In order to kick start the SME exchanges in India ,Securities and Exchange Board of India (Sebi) has come out with specific guidelines for market makers.

SEBI has made market making mandatory in respect of all scrips listed and traded on SME exchanges. Member brokers of an exchange desirous of acting as market makers would need to get themselves registered and follow the criteria laid down by exchanges.

A market maker is a bank or brokerage company that ensures proper order execution by being present in the market with a firm ask and bid price so that a seller of a stock does not end up with no one on the other side. This will help in creating depth  and liquidty in the market.
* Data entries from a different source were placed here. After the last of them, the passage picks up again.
r2SCAN ΔSCF run on 4H-CSi, O interstitial defect paired with a P-for-C substitution, 4H polytype, charge -1, on the C site with 4 Si at 1.89 Å, atom: Si with 1 O at 1.65 Å, 3 C at 1.91 to 1.92 Å and 1 P at 2.19 Å, 1.6 Å from the defect (remark: such values missed their lab check; the frozen core may make Si's shifts 10 to 20% too large) finished: Si 2p core-level shift relative to the same site in the perfect crystal = -0.77 eV, Si 2p core-level shift with respect to the site-averaged pristine bulk value = -0.75 eV, Si 2p BE shift due to initial-state effects, relative to the same lattice site in the pristine bulk = -0.75 eV, final-state term of the Si 2p CLS (referenced to the equivalent site in the defect-free bulk) = -0.02 eV
HSE06 on r2SCAN geometries run on hexagonal Ge (P6_3/mmc), slip by [0001] on (10-10), interplanar spacing 2.31 Å at the slip plane (remark: not checked against measurements; the cell has little or no gap) finished: unstable stacking-fault energy, relaxed only along the normal = 1338 mJ/m²
r2SCAN+rVV10 run on SiOCH model surface of methylated a-SiO2 (2.8 Si-CH3/nm², 1.4 OH/nm²), reaction PH2(tBu) → C4H10P* + H* (by P-H scission, with the H going to the surface's O, opening one of the surface's Si-O bonds; PH2(tBu) = (tert-butyl)phosphine), 1.45 nm² supercell (remark: one patch of a glass that a learned potential made; the slab may have a lower form) finished: r(H–O) for the bond formed, product structure = 0.96 Å, r(P–Si) for the bond formed, product structure = 2.27 Å
r2SCAN-D4//ωB97X-D3(BJ) run on gaseous MoCl4(OiPr)⁻, triplet, anion of: tetrachloro(isopropoxo)molybdenum (remark: the singlet is spin-contaminated, so the true gap is probably about twice this) finished: ΔE_elec(singlet − triplet) = 0.38 eV
r2SCAN meta-GGA run on Mo (Im-3m), dissolved Na (remark: this method missed its lab check on differences between solutes) finished: equilibrium activation energy for diffusion by the vacancy mechanism, relative to its most stable site = 4.16 eV
PBEsol on rescaled r2SCAN geometries run on cubic W (Im-3m), Cl interstitial defect, p(HCl) = p(H2) = 1 bar, assuming no compound formation (remark: not checked against measurements) finished: log10 of the equilibrium concentration of dissolved Cl in atoms per host atom at 100 °C = -123.0, log10 of the equilibrium concentration of dissolved Cl in atoms per host atom at 400 °C = -70.4, log10 of the equilibrium concentration of dissolved Cl in atoms per host atom at 800 °C = -45.9
ωB97M-V/SMD//B3LYP-D4 with 12 explicit outer waters plus a DLPNO-CCSD(T) correction found without them run on acid–base equilibrium [Al(C6H5O2)(H2O)4]²⁺ ⇌ H⁺ + [Al(C6H4O2)(H2O)4]⁺ in aqueous medium, ligand, in any protonation state: catecholate (remark: the same calculation in ωB97M-V/SMD missed its lab check; the method's mean absolute error on like measurements is 1.9 log units) finished: −log Ka at 25 °C = 0.7
rev-vdW-DF2 run on subsurface interstitial O under the Ni-terminated δ-Ni2Si(100) surface, axes b < a < c, the most weakly bound atom of an adsorbed layer of 9.6 O atoms/nm² (5 per cell), with the others left on the surface, most stable site up to 2.15 Å deep (remark: a host atom moved far off its site; metastable, as a structure with a displaced host atom lies lower) finished: max. host atom displacement (combined effect of all O in the cell) = 1.02 Å, E_strain of the host lattice (whole cell, due to all O atoms) = 3.25 eV
r2SCAN meta-GGA run on Ta substituting for Al at the Σ5 (310)[001] symmetric tilt grain boundary in RuAl with the CsCl structure, substitutional at the most compressed Al site, one solute per 0.84 nm² (remark: not checked against measurements) finished: segregation energy relative to a substitutional site in bulk RuAl (negative = favorable segregation) = 1.20 eV
r2SCAN+rVV10 run on wurtzite AlN with Be on 4.17% of the cation sites and Sn on 4.17% of the cation sites, stress-free, one quasi-random Al44Be2Sn2N48 cell finished: crystal density = 3.505 g cm⁻³, effective polar phonon frequency perpendicular to c = 657 1/cm, effective polar phonon frequency along c = 608 1/cm
binary-encounter-Bethe (BEB) theory on Hartree-Fock orbitals with an ωB97M-V threshold run on gaseous SnH2(OMe), name: dihydrido(methoxo)tin (remark: not checked against measurements) finished: Maxwellian-averaged ionization rate coefficient at an electron temperature of 2 eV = 3.6e-16 m³/s, Maxwellian-averaged ionization rate coefficient at an electron temperature of 3 eV = 2.4e-15 m³/s, Maxwellian-averaged ionization rate coefficient at an electron temperature of 5 eV = 1.4e-14 m³/s, Maxwellian-averaged ionization rate coefficient at an electron temperature of 10 eV = 6.6e-14 m³/s
optB88-vdW on rev-vdW-DF2 geometries run on hydroxylated α-Al2O3(0001), with 15.3 bridging OH per nm², ordered monolayer of the aminosilane C10H17NSi (O-H* + R-SiMe2(NMe2) → O-SiMe2R* + HNMe2, R = phenyl) (remark: this kind of calculation missed its lab check; at one density or more, includes a rearrangement of the surface) finished: optimal packing density among 2.04, 2.56 and 3.41 (lowest energy per molecule) = 2.04 molecules/nm²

The market makers would be required to provide 2-way quote for 75% of the time in a day. The minimum depth of the quote shall be Rs 1 lakh. However, investors with holdings of value less than Rs 1 lakh shall be allowed to offer their holding to the market maker in that scrip, provided that he sells his entire holding in that scrip in one lot to the selling broker.

There would not be more than five market makers for a particular scrip.

The selection of market makers would be based on objective criteria to be evolved by the exchange, which may include capital adequacy, networth, infrastructure, minimum volume of business, etc. The market maker must ensure execution of the order at the quoted price and quantity for all the quotes provided by him. The market maker may compete with other market makers for better quotes to the investors.

The price bands and the maximum spread between bid and ask price of quotes would be decided by the exchanges.